When developing the seeds of a new business venture, entrepreneurs must make a myriad of choices. One of the many choices that must be made is the selection of a business operational structure.
Choosing between a corporation, a limited liability company, a partnership or a sole proprietorship impacts many aspects of the business and requires careful evaluation before a final decision is made.
Taxes and so much more
Many people immediately focus on the tax ramifications from a business operational structure decision. However, as explained by Entrepreneur magazine, taxation is only one of the factors influenced by this decision. The type of business established directs the level of legal liability the owners may or may not be exposed to as well as many elements of how the business operates.

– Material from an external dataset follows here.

Simulation summary

Task: estimate the PBE0-D4//rev-vdW-DF2 result for solid CdCl2 (layered structure, space group R-3m, 1 formula unit per primitive cell) (remark: the same calculation in rev-vdW-DF2 missed its lab check on differences between like compounds; melting and decomposition are ignored).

A traditional corporation, also referred to as a C corporation, protects owners from personal liability but also carries with it the most extensive administrative requirements. It may also impact how decisions can be made. A partnership or sole proprietorship fall on the other end of this spectrum but may not protect owners from legal action.
New tax law and the S corporation
Before the Tax Cuts and Jobs Act went into effect, many people rushed to establish S corporations instead of C corporations to avoid the high business tax rate. According to Forbes, even with the reduction in the corporate tax rate many types of businesses may still benefit from the S corporation designation.
When selecting an S corporation, a business truly just selects how it will be taxed. An LLC selection identifies taxation, decision making and more.